One should always be skeptical about people who mention that they are 
better, but don't display their comparisons. It's very difficult to 
fairly compare different MD packages, because of fundamental algorithm 
differences and optimization levels. See discussion in the GROMACS 4 
paper, for example. Even if you can design a fair test, you still need 
to be sure you've done the best by all codes with the compiler at hand. 
Further, the metric they quote (time for a single integration step) is 
not very useful. Anyone doing serious MD is going to run calculations 
for at least days, if not months - comparisons need to be over *those* 
timeframes. They claim to be doing PME with a 0.786nm real-space 
cut-off, which ought to require much smaller than 0.1nm Fourier grid 
spacing for the reciprocal-space part, for decent accuracy. Speed is 
only one part of the issue. There might be other reasons they aren't 
referring to peer-reviewed literature to support these claims :-)

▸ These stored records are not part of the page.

Machine-learning estimates, not calculations

Within estimated HSE06, interstitial Li next to interstitial N in α-quartz SiO2 (P3221) is found to have a binding energy of the complex for ($\mathrm{Li_{i}}$-$\mathrm{N_{i}}$)$^{1+}$ formed from $\mathrm{Li_{i}}^{1+}$ + $\mathrm{N_{i}}^{0}$ (isolated defects minus complex) of 0.41 eV. Within ML-predicted HSE06, a rhenium substitutional on molybdenum next to a tantalum substitutional on molybdenum in molybdenite (MoS$_2$) (P6$_3$/mmc, No. 194) is found to have a binding energy of the complex for E$_F$ at midgap (isolated defects minus complex) of 0.36 eV. Within ML-predicted HSE06, a magnesium substitutional next to a copper interstitial defect in cubic diamond (C) (remark: shallow levels aren't counted) is found to have a (0/1−) level relative to the valence band maximum of 2.34 eV. A fluorine substitutional on antimony next to a nickel interstitial defect in zinc-blende GaSb (F$\bar{4}$3m, No. 216) was studied in ML-predicted HSE06 (remark: shallow levels aren't counted), where its (0/2−) level's depth below the conduction band minimum equals 0.17 eV. A scandium substitutional on gallium next to a titanium substitutional on gallium in wurtzite GaN (P6$_3$mc, No. 186) was studied in ML-predicted HSE06, where its binding energy of the complex for ($\mathrm{Sc_{Ga}}$-$\mathrm{Ti_{Ga}}$)$^{0}$ formed from $\mathrm{Sc_{Ga}}^{0}$ + $\mathrm{Ti_{Ga}}^{0}$ (isolated defects minus complex) equals 0.13 eV. A gallium substitutional on aluminum next to a nickel interstitial defect in w-AlN was studied in ML-HSE06 (remark: shallow levels aren't counted), where its (0/1−) level's depth below the conduction band minimum equals 0.15 eV. In on Ge's site next to interstitial H in zinc-blende SiGe (F-43m) (an ordered alloy) was studied in ML-HSE06 (remark: shallow levels aren't counted), where its (0/2−) level relative to the valence band maximum equals 0.99 eV. Fe migration by the interstitial mechanism in SiC (F-43m) (3C, charge +1) was studied in ML-estimated r2SCAN, where its migration barrier equals 2.51 eV.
Estimates for ideal, clean interfaces

1. Fm-3m Co(110) on R-3m CdCl2(0001): surrogate r²SCAN+rVV10 (remark: this method failed a lab check: work of separation) work of separation 0.46 J/m²
2. film of NbSi2(0001) [P6_222] on ZrRu(100) [Pm-3m]: surrogate r²SCAN+rVV10 work of separation 4.87 J/m²
3. film of CaGe2O5(010) [P-1] on KErS2(0001) [R-3m]: surrogate r²SCAN+rVV10 work of separation 0.4 J/m²
4. film of CuGaSe2(110) [I-42d] on Ba2TiO4(10-1) [P2_1/c]: surrogate r²SCAN+rVV10 work of separation 1.11 J/m²
5. film of NbSb2(10-1) [C2/m] on AlInP2(100) [P-4m2] [zincblende (110)]: surrogate r²SCAN+rVV10 (remark: this method failed a lab check: work of separation) work of separation 0.9 J/m²
6. film of V3B2(110) [P4/mbm] on SrN6(011) [Fddd]: surrogate r²SCAN+rVV10 (remark: this method failed a lab check: work of separation) work of separation 3.89 J/m²
7. film of Ta(100) [Im-3m] on NbN(10-10) [P-6m2]: surrogate r²SCAN+rVV10 work of separation 4.01 J/m²
8. P4/nmm PbClF(001) on Pa-3 RuSe2(100): surrogate r²SCAN+rVV10 work of separation 0.89 J/m²
9. film of NiSi2(110) [Fm-3m] on ScAuSn(110) [F-43m]: surrogate r²SCAN+rVV10 (remark: this method failed a lab check: work of separation) work of separation 2.11 J/m²
10. film of Mg(10-10) [P6_3/mmc] on ZrPtGe(001) [Pnma]: surrogate r²SCAN+rVV10 work of separation 2.76 J/m²
11. K(110) on GeO2(101) (rutile structure): surrogate r²SCAN+rVV10 (remark: this method failed a lab check: a work of adhesion's change between two substrates) work of separation 1.26 J/m²
12. film of LaMg3(111) [Fm-3m] on PrCd(100) [Pm-3m]: surrogate r²SCAN+rVV10 work of separation 1.72 J/m²
13. film of BaO2(001) [I4/mmm] on InGaSb2(001) [P-4m2] [zincblende (100)]: surrogate r²SCAN+rVV10 work of separation 0.55 J/m²
14. film of SiO2(100) [P4_12_12] on RbLuO2(10-14) [R-3m]: surrogate r²SCAN+rVV10 work of separation 1.96 J/m²
15. film of NbTe4(110) [P4/mcc] on LaN(100) [Fm-3m]: surrogate r²SCAN+rVV10 (remark: this method failed a lab check: work of separation) work of separation 0.78 J/m²
16. film of K2SO4(100) [Pnma] on CaI2(0001) [P-3m1]: surrogate r²SCAN+rVV10 work of separation 0.15 J/m²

>>From the numbers, I also saw that they seem to do particulary well on newer CPUs like Core 2 Duo and Xeon L5420, using code for SSSE3 and SSE 4.1.

They don't show performance numbers without such extensions being used, 
so it looks like marketing hype. I don't see SSE3 or higher being very 
useful at all.

> I am not expert for this kind of low level stuff, but typing SSE4 into Wikipedia shows lots of commands that look useful for MD. For example the 'dpps' instruction does an entire dot product at once.

IIRC, there's only one dot-product-like operation per interaction in a 
PME non-bonded inner loop, which is the operation for r^2= (x1-x2)^2 + 
(y1-y2)^2 + (z1-z2)^2, which is probably already spread out SIMD-style 
over several interactions with SSE or SSE2. At best you might gain 2 
flops per interaction which is a percent or two. Whether that might come 
at a cost to the existing SSE/SSE2 SIMD is a harder question.

A single-cycle "floating-point distance to nearest integer":

y <- x - floor(x)

would be noteworthy :-)

> I looked at the gmxlib/nonbonded directory and saw that SSE2 seems to be the most supported by Gromacs. So maybe adding support for SSE3 and SSE4 can still help a lot! Are there any plans for that?

Mark